At the end of my suffering
there was a door.
–Louise Gluck, “The Wild Iris”
There’s this overwhelming sense of dread right now, like a pile of boulders on my chest. My heart is thudding too fast and too hard, and I can’t breathe. I feel like everything is about to come crashing down around me, like I’m about to lose everything.
There’s no logical reason to feel like this. Not now. I finally found a roommate, so I don’t have to worry about becoming homeless any time in the near future. I have food. I don’t have enough money to pay my bills, but that’s nothing new. It’s not Hormonal Hell Week, so that’s not the problem. My UC isn’t flaring. I’m not experiencing any PTSD triggers. Nothing out of the ordinary has happened. Hell, I’ve even had a week off from the campaign because they’re getting the coordinated campaign together, so I’m not overworked or stressed by that.
So what the hell is wrong with me? I’m living on the edge of panic, and there’s no reason, no trigger. It feels unbearable, to the point that I keep thinking about suicide just to make it stop. The suicidality at least made sense when I was facing homelessness again. There was a reason. But this…this just makes no sense.
I don’t cope well when feelings don’t make sense to me. If I understand why I feel a certain thing, then I can cope with it. I need things to make sense or nothing feels safe. Probably that’s a PTSD thing: I couldn’t make sense of my parents’ abuse most of the time, so I never knew when to expect to be hurt. Especially with my father. With my mother, I learned to recognize the cycle: mounting tension, explosion, disappearance, apology, rinse and repeat. But with my father, I never learned to predict it. Maybe it’s because I dissociated so much of what he did that I could never connect a pattern, or maybe true psychopaths are impossible to predict because they don’t have the emotional tells that normal people have. It probably doesn’t matter why because the result is the same: when I feel something and can’t understand why, it scares the hell out of me.

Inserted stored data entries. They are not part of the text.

Surrogate-model predictions

Calculations on diffusion of interstitial S in GaAs (2- charge state) with ML-estimated HSE yield a migration barrier of 1.1 eV.

Calculations on C on O's site next to N on O's site in rutile TiO2 [P42/mnm] with estimated HSE yield a binding energy (positive if they attract) (Fermi level at mid-gap) of 1.5 eV.

Calculations on a Si–Mn defect pair (Si_{Sn}–Mn_{i}) in cassiterite (SnO2) with ML-estimated HSE (remark: shallow levels aren't counted) yield a transition level above valence band (+3/+2) of 1.43 eV.

Calculations on an Ag–Lu defect pair (Ag_{In}–Lu_{In}) in InP with ML-estimated HSE (remark: shallow levels aren't counted) yield a transition level above valence band (-1/-2) of 0.59 eV.

With estimated HSE, we obtain for a Fe–Li defect pair (Fe_{Hf}–Li_{i}) in monoclinic HfO2 a binding energy (positive if they attract) (Fe_Hf(0) + Li_i(+1) → Fe_Hf–Li_i(+1)) of 0.39 eV.

With ML-predicted HSE, we obtain for a Li–H defect pair (Li_{Si}–H_{i}) in Si a binding energy (positive if they attract) (Fermi level at the valence band's top) of 1.22 eV.

Calculations on a Be–Nb defect pair (Be_{Si}–Nb_{Si}) in zircon (ZrSiO4) with ML-estimated HSE yield a binding energy (positive if they attract) (Fermi level at mid-gap) of 0.92 eV.

Calculations on diffusion of interstitial Cr in CaF2 [Fm-3m] (fluorite-type, 2+ charge state) with ML-estimated r²SCAN yield a migration barrier of 1.72 eV.

With ML-predicted HSE, we obtain for an Ag–H defect pair (Ag_{In}–H_{i}) in bixbyite In2O3 [Ia-3] a binding energy (positive if they attract) (between neutral defects) of 2.39 eV.

Calculations on a C–Zn defect pair (C_{O}–Zn_{Sn}) in tetragonal SnO with surrogate HSE yield a binding energy (positive if they attract) (C_O(0) + Zn_Sn(0) + 2 h⁺ → C_O–Zn_Sn(+2)) of 2.63 eV.

With ML-predicted HSE, we obtain for Ga on Al's site next to Sr on Al's site in α-Al2O3 [R-3c] (remark: shallow levels aren't counted) a transition level above valence band (-1/-3) of 7.76 eV.

With ML-predicted HSE, we obtain for Hf on Ga's site next to Sr on Ga's site in zinc-blende GaP [F-43m] a binding energy (positive if they attract) (Hf_Ga(+1) + Sr_Ga(0) → Hf_Ga–Sr_Ga(+1)) of 0.19 eV.

With ML-estimated r²SCAN, we obtain for F migration by the interstitial mechanism in InGaAs2 [P-4m2] (ordered zinc-blende, charge +1) a migration barrier of 1 eV.

Calculations on a Ti–Co defect pair (Ti_{Mo}–Co_{i}) in 2H-MoS2 [P6_3/mmc] with surrogate HSE yield a binding energy (positive if they attract) (Ti_Mo(-1) + Co_i(+1) → Ti_Mo–Co_i(0)) of 0.7 eV.

With ML-predicted r²SCAN, we obtain for diffusion of interstitial Ag in GaN (2+ charge state) a migration barrier of 0.81 eV.

Calculations on Ge on Zn's site next to S on O's site in InGaZnO4 [P2/m] (an ordered alloy) with ML-estimated HSE yield a binding energy (positive if they attract) (Ge_Zn(+2) + S_O(+2) → Ge_Zn–S_O(+4)) of -1.44 eV.

Calculations on a Ga–Na defect pair (Ga_{Se}–Na_{i}) in ZnSe with ML-predicted HSE (remark: shallow levels aren't counted) yield a transition level above valence band (+2/+1) of 0.24 eV.

With ML-estimated HSE, we obtain for a Sc–Zr defect pair (Sc_{B}–Zr_{B}) in hexagonal BN a binding energy (positive if they attract) (Fermi level at the conduction band's bottom) of 0.72 eV.

Calculations on W migration by the interstitial mechanism in ZnS [F-43m] (zinc-blende, charge +1) with surrogate r²SCAN yield a migration barrier of 1.08 eV.

With ML-HSE, we obtain for a Re–Ti defect pair (Re_{Ga}–Ti_{Ga}) in beta-Ga2O3 [C2/m] a binding energy (positive if they attract) (Re_Ga(0) + Ti_Ga(0) → Re_Ga–Ti_Ga(0)) of 0.05 eV.

With ML-estimated HSE, we obtain for an As–Bi defect pair (As_{C}–Bi_{C}) in C [Fd-3m] a binding energy (positive if they attract) (between neutral defects) of 1.77 eV.

With ML-HSE, we obtain for a Fe–La defect pair (Fe_{Zr}–La_{Zr}) in monoclinic ZrO2 (remark: shallow levels aren't counted) a transition level above valence band (+1/0) of 0.7 eV.

Calculations on La on Ge's site next to P on Ge's site in rutile GeO2 [P42/mnm] with ML-HSE yield a binding energy (positive if they attract) (between neutral defects) of 3.83 eV.

With ML-estimated HSE, we obtain for a Sb–Sc defect pair (Sb_{Sc}–Sc_{O}) in cubic Sc2O3 [Ia-3] (remark: shallow levels aren't counted) a transition level above valence band (+7/+5) of 1.59 eV.

Calculations on W on La's site next to interstitial H in hexagonal La2O3 [P-3m1] with estimated HSE (remark: shallow levels aren't counted) yield a transition level above valence band (-3/-4) of 5.01 eV.

Calculations on a B–Sr defect pair (B_{C}–Sr_{Si}) in 4H-SiC [P6_3mc] with ML-estimated HSE yield a binding energy (positive if they attract) (between neutral defects) of 1.93 eV.

Calculations on a Fe–Si defect pair (Fe_{Al}–Si_{Al}) in AlN with ML-HSE yield a binding energy (positive if they attract) (Fe_Al(-1) + Si_Al(+1) → Fe_Al–Si_Al(0)) of 0.7 eV.

With surrogate HSE, we obtain for In on Mg's site next to Ti on Mg's site in MgO [Fm-3m] (remark: shallow levels aren't counted) a transition level above valence band (0/-1) of 6.46 eV.

With surrogate HSE, we obtain for a B–vacancy defect pair (B_{Si}–V_{Si}) in alpha-quartz SiO2 [P3_221] a binding energy (positive if they attract) (B_Si(-1) + v_Si(-3) → B_Si–v_Si(-4)) of -1.23 eV.

Calculations on N on Ge's site next to interstitial O in zinc-blende SiGe [F-43m] (an ordered alloy) with estimated HSE yield a binding energy (positive if they attract) (N_Ge(-1) + O_i(0) → N_Ge–O_i(-1)) of 0.97 eV.

Calculations on diffusion of interstitial Fe in ordered Hf0.5Zr0.5O2 [Pc] (ordered ferroelectric, 1+ charge state) with ML-predicted r²SCAN yield a migration barrier of 1.95 eV.

With ML-estimated HSE, we obtain for vacancy-assisted diffusion of substitutional Se on O sites in LiTaO3 [R3c] (rhombohedral, 2+ charge state) a migration barrier of 2.37 eV.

So I obsess over it. I’ve spent most of the night trying to figure out why I feel such intense dread. Then my inability to understand it just makes me feel it even more intensely. It feels like there’s no relief and it will never go away. I took a bunch of Benadryl to put myself to sleep, but it’s not working. My body wants to sleep, but part of me is fighting it and winning. I don’t understand that, either, except in the general sense of not feeling safe.
I could bear it if I just understood why.